Andy Farrell’s men played just 34 of the 80 minutes with 15 men at the weekend. If that was as bad as it got then it would have been serious enough. The fact they were reduced from 14 to 13, and from 13 to 12 at one point, threatened to make things farcical.
Only five of their starting XV played all 80 minutes. Among them was Bundee Aki who spoke for the simplistic focus that the home team simply had no option but to adopt when they were reduced to just a dozen souls either side of half-time.
“We knew there would be times in the game when the shit was going to hit the fan. We look each other in the eye and say, ‘I've got your back, you've got mine, let's go after it together’. That's all it is, we work as hard as we can as a group and that's all we can ask for: give everything you got.”
This hinted at being a memorable day for very different reasons.
Ireland’s upturn in form against Australia the week before had offered the hope that they could go toe to toe with the in-form Boks. For Aki, this was a first start of the window in a midfield that has chopped and changed throughout.
For so long a favourite of former president Michael D Higgins, he was singled out by his successor Catherine Connolly on her first official visit to the stadium when the Uachtarain gave him an ‘Up Connacht’ in the pre-match formalities.
Aki was front and centre at times. His surge through the middle just after the half-hour was a key component in the move that led to Jack Crowley’s try but Bok power and Irish indiscipline soon turned the screw back on the Six Nations side.
Like so many others, Aki is choosing to believe that this will stand to them going forward.
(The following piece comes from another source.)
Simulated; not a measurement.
{"material": "amorphous Hf₆₆Si₂₅Al₉ oxide", "family": "amorphous high-κ oxides", "design": {"base": "Hf", "second": "Si", "second_percent": 25, "third": "Al", "third_percent": 9, "fourth": null, "fourth_percent": 0, "nitrogen": 0}, "nominal_atomic_percent": {"Al": 3.05, "Hf": 22.34, "O": 66.16, "Si": 8.46}, "method": "The learned potential PET-MAD-S 1.6 cooled 6 melts of about 100 atoms (starting temperature 4100 to 4500 K) at 91 to 99 K/ps, with its pressure corrected to DFT's, to 45% of their starting temperature, and then to 300 K in a few ps. r²SCAN+rVV10 then relaxed each glass's atoms and volume at 0 K. Springs kept the hot anions from pairing. So fast a quench leaves more disorder than a real glass has, and the composition may really crystallise or unmix. VASP then calculated the cells in r²SCAN+rVV10 at one k-point, without spin. A learned potential proposes how the ions follow a strain or a field, and directions in which it slides are pinned. That can leave one cell's modulus a fifth too high. The moduli are Voigt's averages, an upper bound. Neighbours are counted within 1.32 times the cation's usual distance to its three nearest anions, and their means are over the cations. The mean bond length averages each kind of bond's median. The formation energy is from the elements' crystals and molecules, with no correction. The electrons' responses are plain r²SCAN's. The spectrum is of independent electrons on a finer mesh, with the empty bands raised by HSE06's shift. Tauc's line is fitted where α is 30,000 to 200,000 per cm, and no gap is given where it ends well below the cells' lowest transitions. The index is at 633 nm, from ε∞ in a finite field, with that spectrum's dispersion.", "check_against_measurements": {"summary": "Against measurements on dense films and bulk glasses of oxides and oxynitrides, this method's mean error, and its root-mean-square error in a change, were: density 1% low and 5% (45 cases); Young's modulus 18% low and 21% (29 cases); index 1% high and 3% (34 cases); dielectric constant κ 3% low and 37% (76 cases); Tauc gap 13% low and 23% (31 cases, and 1 with no value). Over amorphous materials of all sorts, they were 1% high and 2% for 50 bond lengths, and 1% high and 13% for 53 coordination numbers. No formation energy or thermal conductivity was compared.", "properties": {"density": {"bar": "met", "least_change_taken_as_resolved": "12%"}, "Young's modulus": {"bar": "missed, with an error in a change of 21% (23% among films), against a bar of 11% and 64% for predicting no change", "least_change_taken_as_resolved": "26%"}, "refractive index": {"bar": "missed, with an error in a change of 4.1% among films, against a bar of 3.5% and 19% for predicting no change", "least_change_taken_as_resolved": "7%"}, "dielectric constant κ": {"bar": "missed, with an error in a change of 37% (45% among films), against a bar of 15% and 90% for predicting no change", "least_change_taken_as_resolved": "57%"}, "Tauc gap": {"bar": "missed, with an error in a change of 23%, against a bar of 9% and 39% for predicting no change", "least_change_taken_as_resolved": "26%"}, "mean bond length": {"bar": "missed, with an error in a change of 2.7% among films, against a bar of 2% and 22% for predicting no change", "least_change_taken_as_resolved": "4%"}, "mean coordination number": {"bar": "missed, with an error in a change of 13% (15% among films), against a bar of 10% and 69% for predicting no change", "least_change_taken_as_resolved": "17%"}}}, "density_g_per_cm3": {"mean": 7.194, "standard_error": 0.123, "cells": 6}, "youngs_modulus_gpa": {"mean": 119.369, "standard_error": 12.411, "cells": 6}, "refractive_index": {"mean": 1.933, "standard_error": 0.018, "cells": 4}, "static_dielectric_constant": {"mean": 14.079, "standard_error": 0.654, "cells": 4}, "tauc_gap_ev": {"mean": 5.746, "standard_error": 0.029, "cells": 4}, "mean_coordination": {"mean": 5.517, "standard_error": 0.079, "cells": 6}, "mean_bond_length_angstrom": {"mean": 1.993, "standard_error": 0.007, "cells": 6}, "formation_energy_ev_per_atom": {"mean": -3.462, "standard_error": 0.008, "cells": 6}, "neighbours": {"Al": {"O": {"number": 4.556, "median_distance_angstrom": 1.802}}, "Hf": {"O": {"number": 6.187, "median_distance_angstrom": 2.102}}, "O": {"Al": {"number": 0.207, "median_distance_angstrom": 1.802}, "Hf": {"number": 2.088, "median_distance_angstrom": 2.102}, "Si": {"number": 0.526, "median_distance_angstrom": 1.632}}, "Si": {"O": {"number": 4.098, "median_distance_angstrom": 1.632}}}, "spectrum": {"note": "Near and below the gap it includes the defect states that so fast a quench leaves.", "photon_energy_ev": [4.7, 5.2, 5.7, 6.2, 6.7, 7.2, 7.7, 8.2, 8.7], "epsilon_2": [0.0, 0.0, 0.024, 0.278, 1.033, 2.225, 3.356, 3.917, 4.083]}, "notes_on_the_results": {"remarks": ["HSE06's highest filled and lowest empty levels at Γ, which may be a defect's, lie 5.90, 5.52, 5.35, 5.33 eV apart in the cells. It puts the six levels on each side of the gap 1.13 eV further apart, on average, than r²SCAN does.", "Tauc's line is fitted to the cells' mean r²SCAN spectrum of independent electrons, raised by that much, where α is 30,000 to 200,000 cm⁻¹. α first reaches 10,000 cm⁻¹ at 5.95 eV and 100,000 cm⁻¹ at 6.60 eV.", "The cells' own indices are 1.982, 1.894, 1.933, 1.920, and those cells' mean density is 7.311 g/cm³."]}, "run_times": ["melt and quench on the learned potential PET-MAD-S 1.6, 6 runs (98 to 101 atoms): 4,158 to 5,139 s each on 4 vCPUs (Intel Xeon).", "r²SCAN+rVV10 relaxation in VASP, 6 runs (98 to 101 atoms): 270 to 1,483 s each on 16 vCPUs (AMD EPYC, Intel Xeon).", "r²SCAN response to a field in VASP, 4 runs (100 to 101 atoms): 745 to 1,637 s each on 16 vCPUs (AMD EPYC, Intel Xeon).", "r²SCAN+rVV10 force constants in VASP, 4 runs (100 to 101 atoms): 518 to 784 s each on 16 vCPUs (AMD EPYC, Intel Xeon).", "r²SCAN+rVV10 elastic constants in VASP, 6 runs (98 to 101 atoms): 739 to 1,268 s each on 16 vCPUs (AMD EPYC, Intel Xeon).", "HSE06 levels in VASP, 4 runs (100 to 101 atoms): 141 to 313 s each on 16 vCPUs (AMD EPYC, Intel Xeon).", "r²SCAN optical spectrum in VASP, 4 runs (100 to 101 atoms): 512 to 1,023 s each on 16 vCPUs (AMD EPYC, Intel Xeon)."]}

“I think the two boys, Sam [Prendergast] and Crowler, [it] was a big learning curve for all of us, but those boys stood up. That game will stand to all of us and especially those young boys. The likes of Paddy [McCarthy] coming through, he played well when he came on.
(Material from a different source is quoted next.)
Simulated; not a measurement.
{"formula": "La3O3Cl", "space_group": "R-3", "property": "relaxed structure and formation energy", "method": {"name": "r²SCAN", "program": "dft", "known_error": "On oxides and halides in our tests, it missed measured formation enthalpies by 0.07 eV per atom and volumes by 1% on average. Its competing phases and elements may have used any of our builds. Put on one zero, their energies agreed within 0.13 meV per atom in nine of ten, but about one magnetic run in fifty ended in another state."}, "notes": ["A learned potential took the relaxation's first steps, and DFT finished it. No distortion of lower symmetry was looked for, except any that an order of spins or orbitals brings, so the crystal may be unstable against one.", "The hull is built from a list of measured and predicted phases of these elements, in the same method. Most of those were relaxed by a learned potential and then loosely by DFT, which in a few left the potential's cell as it was.", "The formation energy is relative to double hcp La, O₂ molecules and Cl₂ molecules.", "Our list of phases has no other structure of this formula, so none was compared.", "Its gap is called direct or indirect in the zone of the magnetic cell, which is twice as large as the crystal's primitive cell and folds its bands.", "r²SCAN can choose the wrong magnetic order, or give one to a crystal that really has none."], "caution": "Some of these results are doubtful; see the notes after them.", "values": {"formation_energy_eV_per_atom": -3.221, "energy_above_hull_meV_per_atom": 37, "cohesive_energy_eV_per_atom": 6.31, "band_gap_eV": 0.55, "gap_is_direct": false, "least_direct_gap_eV": 0.74, "density_g_per_cm3": 5.46, "volume_Å3_per_atom": 21.75, "magnetic_order": "antiferromagnetic", "kind_of_order_is_decided_in_this_method": true, "net_moment_μB_per_formula_unit": 0.0, "dimensions_of_bonding": 3, "is_polar": false, "nearest_neighbours_Å": {"La–O": 2.38, "La–Cl": 3.16}, "neighbours": {"La": "4 O at 2.38 to 2.43 Å, 2 Cl at 3.16 and 3.22 Å and 5 La (1 at 3.60, 2 at 3.76 and 2 at 3.90 Å)", "O": "4 La at 2.38 to 2.43 Å", "Cl": "6 La (3 at 3.16 and 3 at 3.22 Å)"}, "lowest_mixture_of_other_formulas": [{"formula": "La2O3", "space_group": "P-3m1", "share_of_atoms": 0.476, "formation_energy_eV_per_atom": -3.683, "structure_is_from": "the Materials Project"}, {"formula": "LaOCl", "space_group": "P4/nmm", "share_of_atoms": 0.429, "formation_energy_eV_per_atom": -3.51, "structure_is_from": "the Materials Project"}, {"formula": "La", "share_of_atoms": 0.095}], "energy_above_that_mixture_meV_per_atom": 37}, "structure": {"cell": {"a": 7.064, "c": 21.137}, "sites": [["La", "18f", 0.0059, 0.322, 0.401], ["O", "18f", 0.0081, 0.3211, 0.9538], ["Cl", "6c", 0, 0, 0.167]], "relaxed_in": "r²SCAN", "before_relaxation": {"source": "a calculated one from the Alexandria database", "space_group": "R-3", "cell": {"a": 7.078, "c": 21.249}, "sites": [["La", "18f", 0.0075, 0.3245, 0.4009], ["O", "18f", 0.0051, 0.3212, 0.9542], ["Cl", "6c", 0, 0, 0.1669]]}}, "notes_on_the_results": {"notes": ["Through its 4 O and 2 Cl, La shares edges with 8 La, and corners with 6 La (La–O/Cl–La 96 to 177°).", "Where a spin is spread over several atoms, as here, the gap in r²SCAN was typically about half of HSE06's in our tests."]}, "run_times": {"relaxation_and_ground_state": ["The learned potential PET-MAD, first guess at the structure, which DFT may not use (14 atoms): 24 s on 4 vCPUs (Intel Xeon).", "r²SCAN single point, 6 runs (14 atoms): from 11 s (50 k-points, light settings) to 36 s (50 k-points, spin-polarised, light settings) on 4 vCPUs (Intel Xeon), summing to 2.0 min.", "r²SCAN single point, 11 runs: from 5 s (14 atoms, 320 k-points) to 43 s (28 atoms, 100 k-points, spin-polarised) on 16 vCPUs, summing to 3.5 min.", "r²SCAN relaxation, 4 runs: from 6 s (14 atoms, 4×4×4 k-mesh, 7 steps) to 2.7 min (28 atoms, 100 k-points, spin-polarised, 6 steps) on 16 vCPUs, summing to 3.5 min.", "r²SCAN single point with band energies, 3 runs (28 atoms, 100 k-points, spin-polarised): from 1.8 min (bands at 15 k-points) to 3.9 min (bands at 146 k-points) on 16 vCPUs (Intel Xeon), summing to 8.8 min.", "Together these used 4.4 vCPU-hours."]}}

“Cian [Prendergast] coming through, Bairdo [Ryan Baird] is just going through the roof, Sam is building confidence, Tommy O'Brien as well, then all the new cappers. Honestly, it's unbelievable to see. That kind of experience against the world champions is unbelievable.” What’s clear is that the Springboks have attained another level, separate from the rest.
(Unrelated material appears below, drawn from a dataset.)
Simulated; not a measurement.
{"formula": "HfZrCu4Al2", "space_group": "P-6m2", "property": "optical response and colour of a metal", "method": {"name": "r²SCAN", "program": "dft", "known_error": "In our tests on 21 metals, its reflectance near 633 nm missed the measured one by 4 percentage points in the median, but by 19 to 28 in copper, TiN and AuAl₂, and in an earlier test by 38 in VN."}, "notes": ["The spectrum is that of independent particles, without local fields or spin–orbit coupling. The free electrons' damping isn't calculated, but taken as 0.1 eV. The transitions between bands are smeared by 0.1 eV, and their lifetimes, which would smooth peaks and dips, are left out.", "A reflectance is a flat surface's at normal incidence, and the colour is that of its mirror reflection in daylight. They and ε are means over polarisations. The film is free-standing and has that mean ε, and the sunlight is AM1.5G. The sphere is far smaller than the wavelength, and a value for a range is a mean over photon energy. The dip is the lowest clear local minimum from 390 to 750 nm, and its place is only rough.", "r²SCAN puts the filled d bands of Cu too high, so any transitions from them begin too low, in a true metal by some tenths of an eV.", "The lowest plasmon is taken as the first energy at which ε₁ rises through zero with an ε₂ under 2, or under 5 if that zero is sharp. The strongest peak of energy loss can lie far higher. Over 8 eV ε₁ often grazes zero, so the plasmon can be many eV wide, and another zero could have counted. Its energy hasn't been tested against measurement."], "values": {"unscreened_plasma_energy_of_free_electrons_eV": 3.76, "least_unscreened_plasma_energy_over_polarisations_eV": 3.66, "polarisation_of_plasmon_and_onset": "none, as they are those of the mean ε", "lowest_plasmon_eV": 14.77, "interband_onset_eV": null, "reflectance_percent": {"450 nm": 51, "550 nm": 51, "633 nm": 49, "650 nm": 48}, "permittivity_at_633_nm": {"ε1": 9.7, "ε2": 20}, "dip_in_reflectance": {"wavelength_nm": 690, "reflectance_percent": 47}, "interband_ε2": {"0.5 eV": 15, "0.75 eV": 18, "1 eV": 18, "1.25 eV": 20, "1.5 eV": 22, "2 eV": 21, "3 eV": 14, "5 eV": 11}, "colour_CIELAB": {"L*": 77, "a*": -2, "b*": 1, "C*": 2}, "sunlight_absorbed_by_an_opaque_piece_percent": 49, "daylight_through_a_10_nm_film_percent": 21, "width_of_hyperbolic_range_eV": 0.0, "absorption_of_a_small_sphere_in_water_um2_per_um3": {"400 to 700 nm": 13, "700 to 1350 nm": 4.9}, "mean_interband_ε2_from_800_to_2500_nm": 19}, "structure": {"cell": {"a": 4.186, "c": 7.964}, "sites": [["Hf", "1a", 0, 0, 0], ["Zr", "1d", "1/3", "2/3", 0.5], ["Cu", "2g", 0, 0, 0.3364], ["Cu", "2h", "1/3", "2/3", 0.1592], ["Al", "2i", "2/3", "1/3", 0.2494]], "relaxed_in": "r²SCAN", "starting_structure": "a calculated one from the Open Quantum Materials Database"}, "ground_state": {"method": "r²SCAN", "program": "dft", "energy_above_hull_meV_per_atom": 10, "magnetic_order": "none"}, "notes_on_the_results": {"notes": ["The free electrons' plasma energy is 3.76 eV (3.7 across c and 4.0 along c). The mean ε₁ first rises through zero at 0.70 eV, but with an ε₂ of 22 that is too damped to count as a plasmon. The lowest zero that is sharp, or has little loss, is the plasmon at 14.77 eV.", "Up to 8 eV, the mean ε₂ of the transitions between bands has local peaks of 22 at 1.5 eV and 21 at 2.2 eV. It is already over 1 at 0.3 eV, the lowest energy that is looked at, so no onset is given. A clear window, in which it stays under 1 just above the plasmon, is looked for only where the plasmon lies under 5 eV.", "The absorption of a small sphere of it in water has no strong, clear peak between 0.5 and 5 eV, but rises to 50 μm² per μm³ by 5 eV. The sphere's plasmon needs ε₁ near −3.5 and a small ε₂.", "From 3.19 eV to 4.96 eV, ε₁ is negative for one polarisation and positive for another, and that is the widest of several such stretches. But to count as hyperbolic it has to be larger in size than ε₂ in both, and no such range is 0.05 eV wide. Within that stretch it comes nearest at 3.44 eV, where ε is 4.7 + 11i across c and −5.8 + 16i along c."]}, "run_times": {"this_property": ["r²SCAN single point with independent-particle optics (8 atoms, 726 k-points, 109 bands, k·p interpolation between the k-points): 75 s on 4 vCPUs (AMD EPYC)."]}}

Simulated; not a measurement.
{"guest": "Cl", "face": "NiAl(110)", "about": "Cl in place of Al, from the face inwards. That bears on whether it gathers at the face of a growing film of NiAl, or is buried in it. The face was cut from the crystal with a = 2.88 Å, with Al and Ni outermost.", "method": "Plane-wave PAW DFT in VASP 6.6.1, with its usual datasets at 450 eV. rev-vdW-DF2 made the structures, from the proposals of the learned potential PET-MAD. RPBE, BEEF-vdW and r²SCAN+rVV10 are single points on those, with all lengths scaled to each one's own lattice. The face is an ideal one, in a small cell with no other defect, and energies are electronic unless they say otherwise. The slab is Al36Ni36, 10.3 Å thick with its lowest 24 atoms held, in a cell of 0.70 nm² by 23.7 Å. Its k-mesh is 3×3 for structures and 4×4 shifted for energies, which are extrapolated from a Gaussian smearing of 0.2 eV, and have a dipole correction. The slab's runs have no spin, and each state was tested for a magnet from one start in rev-vdW-DF2. Against rev-vdW-DF2's, lengths are +1.3% in RPBE, +0.7% in BEEF-vdW, -0.7% in r²SCAN+rVV10. The guest is counted from HCl less ½ H2, in the gas, and the atom that it replaces from solid Al, which needn't be in equilibrium with this compound.", "search": "One Al atom was replaced in each of 3 of its planes. At each site, PET-MAD relaxed 32 starts up to 1.5 Å off the site, and DFT the lowest one or two that stayed within 2.4 Å of it and left the other atoms on theirs. Any structure in which whole planes of the film had slid was set aside, even if lower, since these values are for the unfaulted film. The guest may be lower between the atoms or on top of the face, which isn't calculated here, and nor is any barrier.", "known_errors": ["Our check against measurements, mostly quoted ones, had only lone atoms in pure metals, with no halogen and only two on a lattice site. It added the interstitials' zero-point energies. For the deepest H's energy against the enthalpy of solution in the bulk, in 13 cases (H), rev-vdW-DF2 was off by a mean 0.11 eV (26% of their mean size), and by 23% in the changes between them, which missed our mark. The first figure is 43% in RPBE, 54% in BEEF-vdW and 22% in r²SCAN+rVV10. 1 more hadn't ended. For the face's state against the deepest, beside the enthalpy of segregation, in 13 cases (C, S, Si and H), rev-vdW-DF2 was off by a mean 0.24 eV (21% of their mean size), and by 53% in the changes between them, which missed our mark. The first figure is 23% in RPBE, 24% in BEEF-vdW and 29% in r²SCAN+rVV10. 2 more hadn't ended. Those on a lattice site were off by 0.70 eV (50%) and 0.75 eV (79%), against measurements that we had marked beforehand as weak.", "In random samples, the differences between a case's states and tops moved by a mean 0.01 eV (1% of their mean size) and at most 0.06 eV, in 94 cases, with two more k-points each way in rev-vdW-DF2.", "Our DFT code, a second code with its own datasets, differed on those by a mean 0.01 eV (1% of their mean size) and at most 0.13 eV, in 93 cases, and in r²SCAN+rVV10 by a mean 0.02 eV (2% of their mean size) and at most 0.14 eV, in 93 cases. It didn't repeat the formation energies.", "On lattice sites, a larger slab moved those differences in rev-vdW-DF2 by a mean 0.12 eV (18% of their mean size) and at most 0.53 eV, in 9 cases, and the formation energies by a mean 0.10 eV (6% of their mean size) and at most 0.59 eV, in 10 cases.", "Between the atoms, the error from the slab's size hasn't yet been measured.", "With three times the starts, on the same potential, 1 of 102 states and 0 of 4 tops were new or over 0.05 eV lower."], "sites": [{"site_under_the_outermost_atoms_Å": 0.0, "outcome": "No minimum was found with the guest on that site. DFT's starts ended 2 with the guest over 2.4 Å from the site."}, {"site_under_the_outermost_atoms_Å": 2.1, "the_guest_lies": "in the site", "formation_energy_eV": {"rev-vdW-DF2": 4.05, "RPBE": 4.68, "BEEF-vdW": 4.43, "r²SCAN+rVV10": 4.69, "range": "0.64 eV, 14% of their mean size", "signs": "agree"}, "energy_over_that_at_4.2_Å_eV": {"rev-vdW-DF2": -0.17, "RPBE": -0.13, "BEEF-vdW": -0.12, "r²SCAN+rVV10": -0.23, "range": "0.11 eV, 68% of their mean size", "signs": "agree"}, "in_rev-vdW-DF2": {"move_off_the_site_Å": 0.65, "height_over_the_clean_face's_outermost_atoms_Å": -1.58, "nearest_neighbours_Å": {"Ni": [2.22, 2.22, 2.35, 2.35], "Al": [2.62]}, "bader_charge_e": -0.66, "largest_move_of_a_film_atom_Å": 0.35, "it_and_its_neighbours_Å": "Cl 0.00 0.00 -1.58; Ni -0.91 1.44 -0.15; Ni 0.19 -1.69 -0.15; Ni 1.10 2.00 -2.12; Ni 2.12 -0.85 -2.13; Al 1.69 0.60 0.33"}}, {"site_under_the_outermost_atoms_Å": 4.2, "the_guest_lies": "in the site", "formation_energy_eV": {"rev-vdW-DF2": 4.22, "RPBE": 4.82, "BEEF-vdW": 4.56, "r²SCAN+rVV10": 4.91, "range": "0.69 eV, 15% of their mean size", "signs": "agree"}, "in_rev-vdW-DF2": {"move_off_the_site_Å": 0.35, "height_over_the_clean_face's_outermost_atoms_Å": -3.87, "nearest_neighbours_Å": {"Ni": [2.4, 2.41, 2.46, 2.47, 2.74, 2.75, 2.82, 2.83], "Al": [2.67, 2.9, 2.92, 2.93]}, "bader_charge_e": -0.64, "largest_move_of_a_film_atom_Å": 0.15, "it_and_its_neighbours_Å": "Cl 0.00 0.00 -3.87; Ni 0.32 -1.49 -2.02; Ni -0.70 1.37 -2.02; Ni 1.30 2.07 -4.14; Ni 2.33 -0.79 -4.14; Al 1.80 0.64 -2.01; Ni -1.65 -2.17 -4.13; Ni -2.66 0.66 -4.13; Ni 0.32 -1.46 -6.27; Ni -0.67 1.35 -6.27; Al -2.13 -0.75 -2.07; Al 0.78 -2.80 -4.16; Al -1.16 2.68 -4.16"}}], "run_times": ["rev-vdW-DF2 single points on a crystal at several volumes in VASP, 2 runs (1 to 2 atoms): 364 to 381 s each on 16 vCPUs (AMD EPYC).", "RPBE single points on a crystal at several volumes in VASP, 2 runs (1 to 2 atoms): 19 to 28 s each on 16 vCPUs (AMD EPYC).", "BEEF-vdW single points on a crystal at several volumes in VASP, 2 runs (1 to 2 atoms): 347 to 385 s each on 16 vCPUs (AMD EPYC).", "r²SCAN+rVV10 single points on a crystal at several volumes in VASP, 2 runs (1 to 2 atoms): 86 to 100 s each on 16 vCPUs (AMD EPYC).", "a search with the learned potential PET-MAD, 4 runs (72 atoms): 53 to 131 s each on 16 vCPUs (AMD EPYC, Intel Xeon).", "rev-vdW-DF2 relaxation of a slab in VASP, with the learned potential PET-MAD choosing the steps, 6 runs (72 atoms): 704 to 3,428 s each on 16 vCPUs (AMD EPYC).", "rev-vdW-DF2 single point on a slab in VASP, with Bader's charges by critic2, 3 runs (72 atoms): 384 to 601 s each on 16 vCPUs (AMD EPYC, Intel Xeon).", "RPBE, BEEF-vdW and r²SCAN+rVV10 single points on a slab in VASP, 3 runs (72 atoms): 2,222 to 3,177 s each on 16 vCPUs (AMD EPYC).", "rev-vdW-DF2 test for spin in VASP, 3 runs (72 atoms): 1,102 to 2,852 s each on 16 vCPUs (AMD EPYC).", "rev-vdW-DF2 relaxation of a molecule, and its single points in four functionals, in VASP, 2 runs (2 atoms): 132 to 182 s each on 16 vCPUs (AMD EPYC)."]}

It may be that an England-South Africa game would have been the best test of their exalted status this November but the scheduling gods didn’t facilitate that, just as they kept Ireland and the Boks apart too many years in recent times.
Aki was left to rue the loss of players to cards, and he played up the presence of world-class players on the Irish side, but there was an acceptance that, for now, South Africa are playing rugby that no-one else can match.
“They are. They certainly are. They’ve won two World Cups, they’re number one in the world. You can’t be an ill-disciplined team against a world-class team like that to be able to try and win a game.”